- ABOUT THIS TASK
Restate word for word the lines of the data below, from the first through the one that has "Ba3ScMn2O9 (P-3m1), spin-polarized, relaxed in r2SCAN".

- DATASET RECORDS
Relaxed structures: Ba3ScMn2O9

In Ba3ScMn2O9, every Mn atom was replaced by Ti, Ru, Sn or Bi. Each began in the structure of Ba3ScMn2O9, and the atoms and the lattice relaxed within its symmetry.

Ba3ScMn2O9 (P-3m1), spin-polarized, relaxed in r2SCAN (VASP):
{"group": "P-3m1", "cell": {"a": 5.632, "c": 6.913}, "sites": [["Ba", "1a", 0, 0, 0], ["Ba", "2d", "1/3", "2/3", 0.3274], ["Mn", "2d", "1/3", "2/3", 0.8327], ["O", "3e", 0, 0.5, 0], ["O", "6i", 0.1758, 0.3516, 0.6784], ["Sc", "1b", 0, 0, 0.5]]}

Ba3ScMn2O9 (P-3m1), spin-polarized, relaxed in PBEsol (VASP):
{"group": "P-3m1", "cell": {"a": 5.566, "c": 6.839}, "sites": [["Ba", "1a", 0, 0, 0], ["Ba", "2d", "1/3", "2/3", 0.3265], ["Mn", "2d", "1/3", "2/3", 0.8339], ["O", "3e", 0, 0.5, 0], ["O", "6i", 0.176, 0.352, 0.6791], ["Sc", "1b", 0, 0, 0.5]]}

Ba3ScTi2O9 (P-3m1), relaxed in PBEsol (VASP):
{"group": "P-3m1", "cell": {"a": 5.702, "c": 6.989}, "sites": [["Ba", "1a", 0, 0, 0], ["Ba", "2d", "1/3", "2/3", 0.3303], ["O", "3e", 0, 0.5, 0], ["O", "6i", 0.1724, 0.3448, 0.6751], ["Sc", "1b", 0, 0, 0.5], ["Ti", "2d", "1/3", "2/3", 0.831]]}

Ba3ScSn2O9 (P-3m1), relaxed in PBEsol (VASP):
{"group": "P-3m1", "cell": {"a": 5.851, "c": 7.17}, "sites": [["Ba", "1a", 0, 0, 0], ["Ba", "2d", "1/3", "2/3", 0.3366], ["O", "3e", 0, 0.5, 0], ["O", "6i", 0.1674, 0.3348, 0.6685], ["Sc", "1b", 0, 0, 0.5], ["Sn", "2d", "1/3", "2/3", 0.8316]]}

Ba3ScBi2O9 (P-3m1), relaxed in PBEsol (VASP):
{"group": "P-3m1", "cell": {"a": 5.99, "c": 7.354}, "sites": [["Ba", "1a", 0, 0, 0], ["Ba", "2d", "1/3", "2/3", 0.3374], ["Bi", "2d", "1/3", "2/3", 0.8238], ["O", "3e", 0, 0.5, 0], ["O", "6i", 0.1645, 0.329, 0.663], ["Sc", "1b", 0, 0, 0.5]]}

Ba3ScTi2O9 (P-3m1), held on the lattice of Ba3ScMn2O9, relaxed in r2SCAN (VASP):
{"group": "P-3m1", "cell": {"a": 5.632, "c": 6.913}, "sites": [["Ba", "1a", 0, 0, 0], ["Ba", "2d", "1/3", "2/3", 0.3325], ["O", "3e", 0, 0.5, 0], ["O", "6i", 0.1722, 0.3445, 0.675], ["Sc", "1b", 0, 0, 0.5], ["Ti", "2d", "1/3", "2/3", 0.833]]}

Ba3ScTi2O9 (P-3m1), held on the lattice of Ba3ScMn2O9, relaxed in PBEsol (VASP):
{"group": "P-3m1", "cell": {"a": 5.566, "c": 6.839}, "sites": [["Ba", "1a", 0, 0, 0], ["Ba", "2d", "1/3", "2/3", 0.3331], ["O", "3e", 0, 0.5, 0], ["O", "6i", 0.1718, 0.3437, 0.6747], ["Sc", "1b", 0, 0, 0.5], ["Ti", "2d", "1/3", "2/3", 0.834]]}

- SOLUTION TO THE EXERCISE
Relaxed structures: Ba3ScMn2O9

In Ba3ScMn2O9, every Mn atom was replaced by Ti, Ru, Sn or Bi. Each began in the structure of Ba3ScMn2O9, and the atoms and the lattice relaxed within its symmetry.

Ba3ScMn2O9 (P-3m1), spin-polarized, relaxed in r2SCAN (VASP):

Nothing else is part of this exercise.